A little while back we spoke with Jamie Noble-Frier, an illustrator also known as The Noble Artist, who was working on his own game to launch on Kickstarter (here is the link to the campaign). Well the day has come and the game will go live this week on the 18th of September to the uproarious applause of all gathered! 

The game

Here is a blurb from Jamie about Hero Master: An Epic Game of Epic Fails

There’s a dragon swooping over the sleepy valley of Snoozehaven. As one of the worst adventurers in the land, it’s taken you some time to realise what all the fuss and charred villagers are all about. Desperate to leave the failure fraught party you’ve been lumbered with, you look desperately to the mustering parties of adventurers, but it’s too late.
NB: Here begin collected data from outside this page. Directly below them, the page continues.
Computed values

Compound & Space group & Method & Bulk modulus K [GPa] \\
\hline
HfZrO4 & P2/c & DFT (r2SCAN) & 170 \\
{"formula": "InCuSm", "sg": "P-62m, No. 189", "xc": "r2SCAN", "In 5p electron count per atom (filled states)": 2.4, "DOS-weighted average of E − E_F over occupied In 5p states [eV]": -2.30}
At the HSE06 level, a Rh_Hf center in baddeleyite-type hafnium oxide (remark: less sure for a partly filled d or f shell; a charge may not be stable; the host's gap may be too narrow) shows a trap level Et − Ev (2-/-) of 4.17 eV, a trap depth Ec − Et (2-/-) of 1.51 eV, a trap level Et − Ev (3-/2-) of 4.31 eV and a trap depth Ec − Et (3-/2-) of 1.37 eV.
At the DD-r²SCAN level, the (Ga_Hf + V_O) complex in HZO (Pc) (ordered alloy, lowest-energy configuration for each charge state) (remark: not checked against measurements) shows a trap level Et − Ev (+/2+) of 0.94 eV, a pressure dependence of the (+2/+1) level above EV, d(ET − EV)/dP of -3 meV/GPa and a pressure derivative of the (+2/+1) level depth below the conduction-band minimum of 16 meV/GPa.
At the HSE06 level, a Ge_i center in α-germanium (total magnetic moment 0 μB for q = +2 and 1 μB for q = +1) (remark: one charge is never the lowest (negative U)) shows a trap level Et − Ev (+/2+) of 0.73 eV and a trap depth Ec − Et (+/2+) of 0.06 eV.
At the r²SCAN+rVV10 with HSE06 band edges level, an Al_W center in tungstenite (tungsten disulfide) (P6_3/mmc) (remark: a charge may not be stable; this method missed its lab check) shows a trap level Et − Ev (3-/2-) of 1.57 eV and a trap depth Ec − Et (3-/2-) of 0.01 eV.
At the r²SCAN with HSE06 band edges + a polaron self-interaction correction level, Be on Al's site in InAl7N8 (Cm) (an ordered alloy, on the 4b site with 4 N neighbours at a mean 1.89 Å) (remark: the host's gap may be too narrow; this method missed its lab check) shows an acceptor ionization energy (-/0) of 1.27 eV and a trap depth Ec − Et (-/0) of 3.26 eV.
At the DD-RSH-CAM level, interstitial O in wurtzite AlN (P63mc) (remark: a lower state may be missing; this method missed its lab check) shows a trap level Et − Ev (0/+) of 1.82 eV, a donor ionization energy (0/+) of 4.57 eV, a trap level Et − Ev (2-/0) of 3.93 eV and a trap depth Ec − Et (2-/0) of 2.47 eV.
At the DD-RSH-CAM level, a Ta_i center in baddeleyite (zirconia) (remark: a lower state may be missing; spin-orbit coupling matters here, and is left out; less sure for a partly filled d or f shell; an unsure finite-size correction; this method missed its lab check) shows a trap level Et − Ev (4+/5+) of 2.94 eV and a trap depth Ec − Et (4+/5+) of 3.35 eV.
According to HSE06, interstitial O in amorphous In-Ga-Zn oxide (In:Ga:Zn = 1:4:1) (at a site where it rests at charge 0 as a peroxide ion, with O bonded to Ga at 1.95 Å, Ga at 2.09 Å, and O bonded to Ga at 1.92 Å, Ga at 1.96 Å) (remark: a learned potential made the glass; not checked against measurements, and a related check on crystals missed; one site in one model) has a trap level Et − Ev (2-/0) of 1.26 eV.
According to r²SCAN+rVV10, Sb_In point defect in suspended monolayer InSe (remark: such values missed their lab check) has a trap level Et − Ev (+/2+) of 0.07 eV, a trap depth Ec − Et (+/2+) of 2.01 eV, a CTL (+2/+1) w.r.t. vacuum of -6.20 eV, a trap level Et − Ev (0/+) of 0.67 eV, a donor ionization energy (0/+) of 1.40 eV and a CTL (+1/0) w.r.t. vacuum of -5.60 eV.
At the HSE06 level, the (As_Si + Cl_i) complex in silicon-I (most favourable atomic arrangement for each defect charge) (remark: the pair may not be bound) shows a trap level Et − Ev (0/2+) of 0.45 eV, a pressure dependence of the (+2/0) level above EV, d(ET − EV)/dP of -7 meV/GPa and a pressure derivative of the (+2/0) level depth below the conduction-band minimum of -11 meV/GPa.
At the HSE06 (relaxed in HSE06) level, interstitial O in loosely packed, low-density amorphous InGaZnO4 (4.75 g/cm³) (site with a peroxide configuration at q = 0, O–Zn = 2.01 Å and O–In = 2.25 Å on one O, O–Ga = 1.90 Å and O–In = 2.27 Å on the other) (remark: a learned potential made the glass; not checked against measurements, and a related check on crystals missed; one site in one model) shows a trap level Et − Ev (2-/0) of 1.61 eV.
At the r²SCAN+rVV10 + SOC level, substitutional Nb on the Hf site in freestanding 1T-HfS2 monolayer (remark: such values missed their lab check) shows a trap level Et − Ev (2-/-) of 1.94 eV, a trap depth Ec − Et (2-/-) of -0.37 eV and a CTL (-1/-2) w.r.t. vacuum of -4.71 eV.
At the r²SCAN+rVV10 with HSE06 band edges + a hydrogenic model with r²SCAN's band mass level, a La_Cd center in wurtzite cadmium selenide (remark: spin-orbit coupling matters here, and is left out; less sure for a partly filled d or f shell; this method missed its lab check) shows a trap level Et − Ev (0/+) of 1.57 eV and a donor ionization energy (0/+) of 0.02 eV.
At the DD-r²SCAN level, a Sb_N center in beta-silicon nitride (P6_3/m) (3-fold Si-coordinated N site, mean distance 1.74 Å, total magnetic moment 0 μB for q = +4 and 1 μB for q = +3) (remark: it has rearranged away from the named sites; an unsure charge correction) shows a trap level Et − Ev (3+/4+) of 0.45 eV and a trap depth Ec − Et (3+/4+) of 6.50 eV.
At the r²SCAN+rVV10 + SOC level, a vacancy of As beside a vacancy of As in free-standing monolayer arsenene (buckled honeycomb) (remark: its spin or shape changed in this method; a lower state was found; such values missed their lab check) shows a trap level Et − Ev (0/+) of -0.96 eV, a donor ionization energy (0/+) of 2.75 eV and a CTL (+1/0) w.r.t. vacuum of -6.50 eV.
At the DD-RSH-CAM level, a Cu_C center in cubic diamond (carbon) (remark: less sure for a partly filled d or f shell; a charge may not be stable; this method missed its lab check) shows a trap level Et − Ev (+/2+) of 0.17 eV and a trap depth Ec − Et (+/2+) of 5.38 eV.
According to HSE06, a F_O center in B-tantalum pentoxide (C2/c) (site 8f (2 × Ta, mean bond length 1.92 Å)) (remark: the host's gap is unsure; this method missed its lab check) has a trap level Et − Ev (0/+) of 4.53 eV and a donor ionization energy (0/+) of 0.23 eV.
According to r²SCAN+rVV10, substitutional W on the Zr site in freestanding 1T-ZrS2 monolayer (remark: such values missed their lab check) has an acceptor ionization energy (-/0) of 1.19 eV, a trap depth Ec − Et (-/0) of 0.35 eV and a CTL (0/-1) w.r.t. vacuum of -5.61 eV.
At the r²SCAN+rVV10 + SOC level, C_S point defect in suspended monolayer GaS (remark: such values missed their lab check) shows an acceptor ionization energy (-/0) of 1.44 eV, a trap depth Ec − Et (-/0) of 1.37 eV, a CTL (0/-1) w.r.t. vacuum of -5.05 eV, a trap level Et − Ev (2-/-) of 3.43 eV, a trap depth Ec − Et (2-/-) of -0.63 eV and a CTL (-1/-2) w.r.t. vacuum of -3.06 eV.
According to r²SCAN+rVV10 + SOC, Ge on S's site in free-standing monolayer 1T-SnS2 (remark: the same atoms are lower as another defect; one charge is never the lowest in HSE06 (negative U); such values missed their lab check) has a trap level Et − Ev (+/2+) of 0.72 eV, a trap depth Ec − Et (+/2+) of 1.23 eV and a CTL (+2/+1) w.r.t. vacuum of -6.39 eV.
At the DD-RSH-CAM level, a Mg_i center in cubic scandium oxide (Ia-3) (remark: a lower state may be missing; the carriers may be the host's own; the host's gap may be too wide; this method missed its lab check) shows a trap level Et − Ev (+/2+) of 5.80 eV, a trap depth Ec − Et (+/2+) of 1.48 eV, a trap level Et − Ev (0/+) of 6.13 eV and a donor ionization energy (0/+) of 1.15 eV.
At the HISS level, the (P_Si + H_i) complex in 4H-silicon carbide (P6_3mc) (at the h site of Si, total magnetic moment 1 μ_B for q = +1 and 0 μ_B for q = 0, metastable configuration for q = 0) (remark: one charge is never the lowest (negative U); this method missed its lab check) shows a trap level Et − Ev (0/+) of 1.71 eV and a donor ionization energy (0/+) of 1.97 eV.
According to r²SCAN with HSE06 band edges, a Zn_i center in cuprite cuprous oxide (remark: a lower state may be missing; the guest may have taken a host atom's site; spin-orbit coupling matters here, and is left out) has a trap level Et − Ev (+/2+) of 0.65 eV and a trap depth Ec − Et (+/2+) of 1.38 eV.
At the DD-RSH-CAM level, a Sc_Mg center in rock-salt magnesium oxide (remark: less sure for a partly filled d or f shell; the host's gap may be too wide; this method missed its lab check) shows a trap level Et − Ev (0/+) of 7.72 eV and a donor ionization energy (0/+) of 0.81 eV.
At the HSE06 level, B on O's site in ferroelectric LiTaO3 (R3c) (remark: the host's gap is unsure) shows a trap level Et − Ev (-/3+) of 4.60 eV, a trap depth Ec − Et (-/3+) of 0.89 eV, a trap level Et − Ev (3-/-) of 4.62 eV and a trap depth Ec − Et (3-/-) of 0.87 eV.
At the r²SCAN with HSE06 band edges level, a Ni_i center in tetragonal barium titanate (remark: the perfect host is probably unstable at 0 K; not converged with the cell's size; a lower state may be missing; less sure for a partly filled d or f shell; the host's gap is unsure) shows a trap level Et − Ev (3+/4+) of 0.42 eV and a trap depth Ec − Et (3+/4+) of 2.89 eV.
According to G0W0@r²SCAN + r²SCAN relaxation energies, interstitial As in B4C (Cm) (remark: a lower state may be missing; the host's gap may be too narrow; the guest may have taken a host atom's site; not converged with the cell's size; not checked against measurements) has a trap level Et − Ev (-/+) of 1.90 eV.
According to r²SCAN, N occupying the oxygen site in amorphous 3:2:1 In-Ga-Zn oxide (at an O site originally bonded to Ga at 1.88 Å, Zn at 2.15 Å, In at 2.17 Å, Ga at 2.25 Å) (remark: a learned potential made the glass; not checked against measurements, and a related check on crystals missed; one site in one model) has a trap level Et − Ev (-/+) of 0.31 eV.
At the HSE06 + a hydrogenic model with r²SCAN's band mass level, a Ti_i center in corundum-type gallium oxide (remark: a lower state may be missing; not converged with the cell's size; less sure for a partly filled d or f shell; the host's gap may be too narrow; this method missed its lab check) shows a trap level Et − Ev (+/2+) of 4.57 eV, a trap depth Ec − Et (+/2+) of 0.07 eV, a trap level Et − Ev (0/+) of 4.62 eV and a donor ionization energy (0/+) of 0.02 eV.
At the rev-vdW-DF2 level, C on S's site beside C on S's site in the same plane in free-standing monolayer 2H-MoS2 (remark: such values missed their lab check) shows a trap level Et − Ev (2-/-) of 2.38 eV, a trap depth Ec − Et (2-/-) of -0.66 eV and a CTL (-1/-2) w.r.t. vacuum of -3.78 eV.
At the HSE06 level, Y on Ce's site in ceria (CeO2) (Fm-3m) (remark: r2SCAN misplaces the host's 4f levels; the host's gap may be too narrow; not checked against measurements) shows a trap level Et − Ev (2+/3+) of 0.37 eV, a trap depth Ec − Et (2+/3+) of 3.26 eV, a trap level Et − Ev (+/2+) of 1.05 eV, a trap depth Ec − Et (+/2+) of 2.58 eV, a trap level Et − Ev (-/+) of 1.17 eV and a trap depth Ec − Et (-/+) of 2.46 eV.
According to HSE06, a F_P center in In4AsP3 (P-43m) (ordered alloy) has a trap level Et − Ev (0/2+) of 0.55 eV and a trap depth Ec − Et (0/2+) of 0.60 eV.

Calculated properties

Q: What does r²SCAN give for a Zn atom (bonded to 4 O; 3.66 Å from the defect) at an O vacancy (charge 0; the missing O was bonded to 2 Ga and 1 Zn; nearest metals In at 2.1 Å, Zn at 2.1 Å, Ga at 2.2 Å, Ga at 2.9 Å and In at 3.2 Å) in non-crystalline InGaZnO4 (remark: such values missed their lab check; a learned potential made the glass)?
A: The ⁶⁷Zn quadrupolar coupling constant C_Q is 19.8 MHz and the asymmetry ηQ of the quadrupole coupling tensor is 0.86.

As the dust settles, you look around to find the same dopey faces staring back at you. The halfling is actually asleep. “They are the worst”, you think, as you reluctantly you gather your belongings and set out on a more than likely doomed quest to seek out the dragon Crackletooth the Tepid. Hopefully the dragon’s hoard will give you enough bartering power to join a new party and finally leave these sorry idiots. Either that or you’ll get eaten. It can’t be any worse than being in this party…
Hero Master is a game for 2-4 players, set in a completely dysfunctional adventuring party where life is anything but co-operative. Get ready for some surprisingly deep strategy, take-that mechanics, hand management and a persistent squabble to be the leader of the party.

The Process

The reason why I want to give this game a bit of promo is that Jamie has done this campaign right. He hasn’t started a Kickstarter to ‘see what happens’ or to help develop a game, but rather he has the art ready, has been involved in Facebook groups all over (not just his own) and has been asking the people what they want. Now this may seem like a simple thing but it is something that creators seem to miss all of the time, they create something throw it at a wall and see what sticks, but Jamie is different. If there has been doubt in his process he has asked the audience, he has asked what they want and don’t want as stretch and extra goals and has listened when they have spoken. 
The other thing that Jamie has done is play test, and extensively. The game has been tested at several conventions including UKGE and has met great acclaim over the last few months. Play-testing is at the core of what makes a game workable, as Steve Jackson told us, and is the difference between what stays in the shrink, or gets played once, and what becomes a favourite that hits the table often.